What struck me wasn’t so much the “Data warehousing is/not dead” argument (Bill Inmon gave the best answer back in 2013 with his Architecture vs Technology article), as it was the point that a Data Lake strategy rests heavily on effective metadata management.
Rather than bringing together disparate raw data and physically integrating it in a single location, a data lake is a large pool of co-located, non-integrated raw data that gets cleansed, transformed, and integrated through downstream semantic layers or user-specific reporting systems. Technology advances in storage and processing (MPP systems), allow the magic to happen. Rather than writing ETL code and running batch ETL jobs, a series of keys and pointers bring the data together for consumption at the point when it’s needed.
MPP technology platforms aren’t the only magic that’s needed for an effective data lake strategy. To make downstream transformation and integration feasible, the raw data still needs to be described in detail. Keys and relationships must be identified and maintained. Each file in the lake still needs to be defined and every data element still needs a format and a description. In other words, the strategy needs metadata in order to work. And because transformation and integration can be handled by many downstream teams (technical and business), the need for complete and accurate metadata that is accessible to a very wide/large audience is perhaps greater than it’s ever been.
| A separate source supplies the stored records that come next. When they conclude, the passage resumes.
Learned estimates of DFT results for real and hypothetical materials

an ML model of a learned potential gives glassy As₀.₁₆Sb₀.₂S₀.₆₄ a density of 3.46 g/cm³.
an ML model of a learned potential predicts that amorphous Ta50Al39La11 oxynitride with 30% N has a density of 6.09 g/cm³.
an ML model of a learned potential predicts that amorphous Si79Mg14Sc7 oxynitride with 21% N has a density of 2.60 g/cm³.
an ML model of a learned potential predicts that glassy Si₀.₈₁Al₀.₁₃Ta₀.₀₆O₁.₉₆ has a density of 2.52 g/cm³.
an ML model of a learned potential predicts that glassy Ti₀.₆₇Sc₀.₂₂Si₀.₁₁O₁.₈₉ has a density of 4.01 g/cm³.
an ML model of a learned potential gives amorphous Si40Al28Y26Ti6 oxide a density of 3.28 g/cm³.
an ML model of a learned potential predicts that amorphous Si90Mg7Sc3 oxynitride with 22% N has a density of 2.51 g/cm³.
an ML model of a learned potential gives glassy Ge₀.₂₃As₀.₁₃Se₀.₆₄ a density of 4.00 g/cm³.
an ML model of a learned potential gives amorphous As77La23 oxide a density of 4.26 g/cm³.
an ML model of a learned potential predicts that glassy Ga₀.₀₆Ge₀.₁₉As₀.₂₈Se₀.₄₇ has a density of 4.45 g/cm³.
an ML model of a learned potential predicts that glassy Ti₀.₀₉As₀.₁₅Se₀.₆S₀.₁₆ has a density of 3.87 g/cm³.
an ML model of a learned potential predicts that amorphous Ge33Te50Se17 has a density of 5.01 g/cm³.
an ML model of a learned potential predicts that amorphous Sr59Si31Mg10 oxide has a density of 3.87 g/cm³.
an ML model of a learned potential predicts that glassy silicon tantalum yttrium oxynitride (Ta/(Si+Ta+Y) = 0.31, Y/(Si+Ta+Y) = 0.05, N/(N+O) = 0.22) has a density of 4.26 g/cm³.
an ML model of a learned potential gives glassy Si₀.₆₈Sr₀.₁₉Ti₀.₁La₀.₀₃O₁.₈ a density of 2.91 g/cm³.
an ML model of a learned potential gives amorphous Al35Si23Y23Ta19 oxide a density of 4.44 g/cm³.
an ML model of a learned potential gives glassy silicon magnesium yttrium oxynitride (Mg/(Si+Mg+Y) = 0.12, Y/(Si+Mg+Y) = 0.05, N/(N+O) = 0.37) a density of 2.80 g/cm³.
an ML model of a learned potential gives amorphous As57Ge10Se20Te13 a density of 4.65 g/cm³.
an ML model of a learned potential gives glassy Ga₀.₁₄Ge₀.₃₃As₀.₂₁S₀.₃₂ a density of 4.13 g/cm³.
an ML model of a learned potential predicts that glassy Si₀.₇₂Ta₀.₁₆Sr₀.₁₂O₁.₉₆ has a density of 3.34 g/cm³.
an ML model of a learned potential gives amorphous Si54Al46 oxynitride with 23% N a density of 2.69 g/cm³.
an ML model of a learned potential predicts that glassy Ge₀.₁₈As₀.₄₁Se₀.₄₁ has a density of 4.33 g/cm³.
an ML model of a learned potential predicts that glassy lanthanum aluminum oxynitride (Al/(La+Al) = 0.36, N/(N+O) = 0.32) has a density of 5.26 g/cm³.
an ML model of a learned potential predicts that glassy silicon lanthanum strontium oxynitride (La/(Si+La+Sr) = 0.34, Sr/(Si+La+Sr) = 0.15, N/(N+O) = 0.2) has a density of 4.40 g/cm³.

tetragonal GaMgAl3 (space group No. 119)
functional: ML-r2SCAN
shear modulus: 24.5 GPa

orthorhombic GdTaO3 (space group No. 38)
functional: ML-r2SCAN
shear modulus: 85 GPa

rhombohedral NaScBi4O8 (space group No. 166)
functional: ML-r2SCAN+rVV10
shear modulus: 27.5 GPa

Hf5Mn32Al35Co7Ni (space group P4/mmm)
functional: ML-r2SCAN
shear modulus: 83 GPa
ML estimates

amorphous P12Si7Se81 / ML-r2SCAN with HSE06's shift (remark: a learned potential made the glass; this method failed a lab check) / predicted Tauc-plot optical bandgap: 1.57 eV
amorphous N70W30 oxynitride with 21% N / ML-r2SCAN with HSE06's shift (remark: a learned potential made the glass; this method failed a lab check) / predicted Tauc-plot optical bandgap: 3.59 eV
a-Hf0.55Nb0.32Ba0.13O2.03 / ML-r2SCAN with HSE06's shift (remark: a learned potential made the glass; this method failed a lab check) / predicted Tauc-plot optical bandgap: 4.52 eV
a-Hf0.93Ca0.07OxNy (N/(N+O) = 0.85) / ML-r2SCAN with HSE06's shift (remark: a learned potential made the glass; this method failed a lab check) / predicted Tauc-plot optical bandgap: 2.80 eV
a-Zr0.55La0.45O1.775 / ML-r2SCAN with HSE06's shift (remark: a learned potential made the glass; this method failed a lab check) / predicted Tauc-plot optical bandgap: 5.21 eV
a-Ta0.62Al0.2La0.18O2.12 / ML-r2SCAN with HSE06's shift (remark: a learned potential made the glass; this method failed a lab check) / predicted Tauc-plot optical bandgap: 4.88 eV
a-Si0.92Bi0.08O1.96 / ML-r2SCAN with HSE06's shift (remark: a learned potential made the glass; this method failed a lab check) / predicted Tauc-plot optical bandgap: 5.72 eV
amorphous W46Al43Ge11 oxide / ML-r2SCAN with HSE06's shift (remark: a learned potential made the glass; this method failed a lab check) / predicted Tauc-plot optical bandgap: 4.33 eV
a-Ag17In15Se27Te41 / ML-r2SCAN with HSE06's shift (remark: a learned potential made the glass; this method failed a lab check) / predicted Tauc-plot optical bandgap: 0.51 eV
a-Al0.55Sr0.25La0.1Hf0.1O1.425 / ML-r2SCAN with HSE06's shift (remark: a learned potential made the glass; this method failed a lab check) / predicted Tauc-plot optical bandgap: 5.68 eV
a-Nb0.47Hf0.25La0.2Ti0.08O2.135 / ML-r2SCAN with HSE06's shift (remark: a learned potential made the glass; this method failed a lab check) / predicted Tauc-plot optical bandgap: 4.37 eV
a-As54Ge29Se17 / ML-r2SCAN with HSE06's shift (remark: a learned potential made the glass; this method failed a lab check) / predicted Tauc-plot optical bandgap: 0.71 eV
a-Si0.52Mg0.25Al0.23O1.635 / ML-r2SCAN with HSE06's shift (remark: a learned potential made the glass; this method failed a lab check) / predicted Tauc-plot optical bandgap: 6.14 eV
amorphous Si81Na19 oxide / ML-r2SCAN with HSE06's shift (remark: a learned potential made the glass; this method failed a lab check) / predicted Tauc-plot optical bandgap: 6.71 eV
a-Ag32Ta48Te20 / ML-r2SCAN with HSE06's shift (remark: a learned potential made the glass; this method failed a lab check) / predicted Tauc-plot optical bandgap: 2.01 eV
a-B0.73Al0.27O1.5 / ML-r2SCAN with HSE06's shift (remark: a learned potential made the glass; this method failed a lab check) / predicted Tauc-plot optical bandgap: 7.30 eV
amorphous Zr68Ti17Al15 oxide / ML-r2SCAN with HSE06's shift (remark: a learned potential made the glass; this method failed a lab check) / predicted Tauc-plot optical bandgap: 4.45 eV
a-Se76Te24 / ML-r2SCAN with HSE06's shift (remark: a learned potential made the glass; this method failed a lab check) / predicted Tauc-plot optical bandgap: 1.02 eV
a-La0.35Ta0.23Zn0.23Al0.19O1.615 / ML-r2SCAN with HSE06's shift (remark: a learned potential made the glass; this method failed a lab check) / predicted Tauc-plot optical bandgap: 5.01 eV
amorphous Pb45Zn40Fe15 oxide / ML-r2SCAN with HSE06's shift (remark: a learned potential made the glass; this method failed a lab check) / predicted Tauc-plot optical bandgap: 2.74 eV
a-Hf0.74Al0.17Sc0.09OxNy (N/(N+O) = 0.47) / ML-r2SCAN with HSE06's shift (remark: a learned potential made the glass; this method failed a lab check) / predicted Tauc-plot optical bandgap: 3.40 eV
a-B0.58Nb0.37Zr0.05O1.895 / ML-r2SCAN with HSE06's shift (remark: a learned potential made the glass; this method failed a lab check) / predicted Tauc-plot optical bandgap: 4.48 eV
amorphous Hf72Si15Al13 oxide / ML-r2SCAN with HSE06's shift (remark: a learned potential made the glass; this method failed a lab check) / predicted Tauc-plot optical bandgap: 5.67 eV
a-Ga25Ge21S32Se22 / ML-r2SCAN with HSE06's shift (remark: a learned potential made the glass; this method failed a lab check) / predicted Tauc-plot optical bandgap: 1.43 eV
a-In0.45Si0.22Al0.17Sn0.16O1.69 / ML-r2SCAN with HSE06's shift (remark: a learned potential made the glass; this method failed a lab check) / predicted Tauc-plot optical bandgap: 3.10 eV
amorphous La42Nb39Al19 oxide / ML-r2SCAN with HSE06's shift (remark: a learned potential made the glass; this method failed a lab check) / predicted Tauc-plot optical bandgap: 4.68 eV
amorphous Nb81Ti19 oxide / ML-r2SCAN with HSE06's shift (remark: a learned potential made the glass; this method failed a lab check) / predicted Tauc-plot optical bandgap: 4.12 eV
a-Nb0.41La0.39Zr0.2O2.01 / ML-r2SCAN with HSE06's shift (remark: a learned potential made the glass; this method failed a lab check) / predicted Tauc-plot optical bandgap: 4.59 eV
a-S27Sb10Se10Te53 / ML-r2SCAN with HSE06's shift (remark: a learned potential made the glass; this method failed a lab check) / predicted Tauc-plot optical bandgap: 0.67 eV
a-Al5As10Ga12Si73 / ML-r2SCAN with HSE06's shift (remark: a learned potential made the glass; this method failed a lab check) / predicted Tauc-plot optical bandgap: 1.35 eV
amorphous Sn80Zn12Ga8 oxide / ML-r2SCAN with HSE06's shift (remark: a learned potential made the glass; this method failed a lab check) / predicted Tauc-plot optical bandgap: 2.20 eV
a-Nb0.53Ga0.31La0.16O2.03 / ML-r2SCAN with HSE06's shift (remark: a learned potential made the glass; this method failed a lab check) / predicted Tauc-plot optical bandgap: 4.44 eV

Properties predicted by machine learning for materials that may not exist

monoclinic Sc2GeO5 (2 0 -1) (C2/c, no. 15)
functional: ML-BEEF-vdW, on RPBE's structures
adsorption energy of OH by BEEF-vdW: 1.53 eV

Pt10SiC3 (Fm-3m), (100) surface
functional: an ML model of the study of adsorption in HSE06 (starting from r²SCAN's structures)
adsorption energy of H by HSE06: -0.75 eV

orthorhombic TaNb2Mo3IrPt2Rh2 (0 1 0) (Cmcm, no. 63)
functional: ML-RPBE
adsorption energy of N by RPBE: -0.65 eV

tetragonal ScNi2As2 (1 0 3) (I4/mmm, no. 139)
functional: ML-RPBE
adsorption energy of Cl by RPBE: -1.15 eV

monoclinic HfTi4In (4 0 -1) (C2/m, no. 12)
functional: ML-RPBE
adsorption energy of N by RPBE: -3.13 eV

Pu2Ti12N11 (P1), (100) surface
functional: an ML model of the study of adsorption in HSE06+D4 (starting from r²SCAN's structures)
adsorption energy of H by HSE06+D4: -1.14 eV

tetragonal Sr3Pd16Pt2Au21 (1 1 3) (P4/mmm, no. 123)
functional: an ML model of the study of adsorption in HSE06 (starting from r²SCAN's structures)
adsorption energy of N by HSE06: 0.88 eV

orthorhombic Mg2Pt (1 1 0) (Ibam, no. 72)
functional: ML-RPBE
adsorption energy of O by RPBE: -0.90 eV

cubic HfTiPd2 (1 1 0) (Fm-3m, no. 225)
functional: ML-RPBE
adsorption energy of N by RPBE: -2.24 eV

orthorhombic LaAl3In3Pd (0 1 1) (Pnnm, no. 58)
functional: ML-RPBE
adsorption energy of H by RPBE: -0.16 eV

tetragonal Zn2SeS (1 0 2) (I-42d, no. 122)
functional: an ML model of the study of adsorption in HSE06+D4 (starting from r²SCAN's structures)
adsorption energy of O by HSE06+D4: 2.33 eV

trigonal Cr2NbV3 (10-12) (P-3m1, no. 164)
functional: ML-r2SCAN
adsorption energy of H by r2SCAN: -1.08 eV

trigonal MgAu3Ga2 (10-12) (P-3m1, no. 164)
functional: ML-RPBE
adsorption energy of S by RPBE: -0.68 eV

hexagonal GdFeNi2 (10-11) (P63/mmc, no. 194)
functional: an ML model of the study of adsorption in HSE06+D4 (starting from r²SCAN's structures)
adsorption energy of H by HSE06+D4: -0.99 eV

Sr2CdZn3P4 (P-3m1), (0001) surface
functional: an ML model of the study of adsorption in HSE06 (starting from r²SCAN's structures)
adsorption energy of CO by HSE06: -0.28 eV

β-tin tetraborate (1 1 0)
functional: an ML model of the study of adsorption in HSE06 (starting from r²SCAN's structures)
adsorption energy of F by HSE06: 0.97 eV

trigonal Mn2Co3Ge (10-14) (P-3m1, no. 164)
functional: ML-RPBE
adsorption energy of H by RPBE: -0.75 eV

LaLu4Bi8Au (P4/nmm), (001) surface
functional: an ML model of the study of adsorption in HSE06 (starting from r²SCAN's structures)
adsorption energy of H by HSE06: 0.01 eV

triclinic V5Te4S4 (1 0 0) (P-1, no. 2)
functional: an ML model of the study of adsorption in HSE06+D4 (starting from r²SCAN+rVV10's structures)
adsorption energy of S by HSE06+D4: -0.15 eV

orthorhombic La2InSbO7 (2 1 1) (Imma, no. 74)
functional: ML-RPBE
adsorption energy of H by RPBE: -1.15 eV

CuSnSb2 (I-42d), (211) surface
functional: an ML model of the study of adsorption in HSE06+D4 (starting from r²SCAN's structures)
adsorption energy of H by HSE06+D4: -0.21 eV

hexagonal SrCuSn (11-21) (P63mc, no. 186)
functional: ML-r2SCAN
adsorption energy of H by r2SCAN: -0.50 eV

tetragonal Ni5SiBi (0 0 1) (P4/mmm, no. 123)
functional: ML-BEEF-vdW, on RPBE's structures
adsorption energy of CO by BEEF-vdW: -1.31 eV

hexagonal TiV2Te3 (10-10) (P6322, no. 182)
functional: ML-RPBE
adsorption energy of CO by RPBE: -1.41 eV

trigonal Ta2NbAlIn2O12 (10-10) (P3m1, no. 156)
functional: an ML model of the study of adsorption in HSE06 (starting from r²SCAN's structures)
adsorption energy of O by HSE06: 2.96 eV

Au8Ga2P (C2/m), (100) surface
functional: an ML model of the study of adsorption in HSE06 (starting from r²SCAN's structures)
adsorption energy of H by HSE06: -0.02 eV

tetragonal BaSrRh2N2 (0 0 1) (P-4m2, no. 115)
functional: ML-r2SCAN
adsorption energy of H2O by r2SCAN: -0.85 eV

hexagonal Hf3SnN2 (20-21) (P63/mmc, no. 194)
functional: an ML model of the study of adsorption in HSE06 (starting from r²SCAN's structures)
adsorption energy of OH by HSE06: -2.06 eV

trigonal K2Al2Sb2O7 (0001) (P-3m1, no. 164)
functional: ML-r2SCAN
adsorption energy of H by r2SCAN: 1.27 eV

orthorhombic SrIr2Sn5 (0 0 1) (Immm, no. 71)
functional: ML-RPBE
adsorption energy of C by RPBE: 3.44 eV

hexagonal Y3Al2Cu3 (0001) (P63/mcm, no. 193)
functional: ML-RPBE
adsorption energy of H by RPBE: -0.76 eV

cubic Li5IrCu4Sn6 (3 3 1) (F-43m, no. 216)
functional: ML-r2SCAN
adsorption energy of F by r2SCAN: -1.78 eV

When data is in silos (even the data warehouse silo), teams can get by with partial metadata solutions. Field names and formats with business definitions may meet their needs. When someone needs to see data lineage, she pulls up the ETL code. Report writers keep metadata in the reporting tools. Project teams keep their documentation on SharePoint and get their work done.
As technology continues to evolve (more capable, cheaper), more organizations will be migrating from traditional data warehouses to data lake architectures. The data lake can manage more data and make that data accessible to a much wider audience – both technical and business – who can extract even more value from the data. But the key to making the data lake strategy work is a solid solution for metadata management: business glossary, formats and relationships, technical and business definitions, reference data (valid values), lineage and impact analysis. And that metadata foundation must be owned, curated, and accessible to a wide cast of data users across the organization.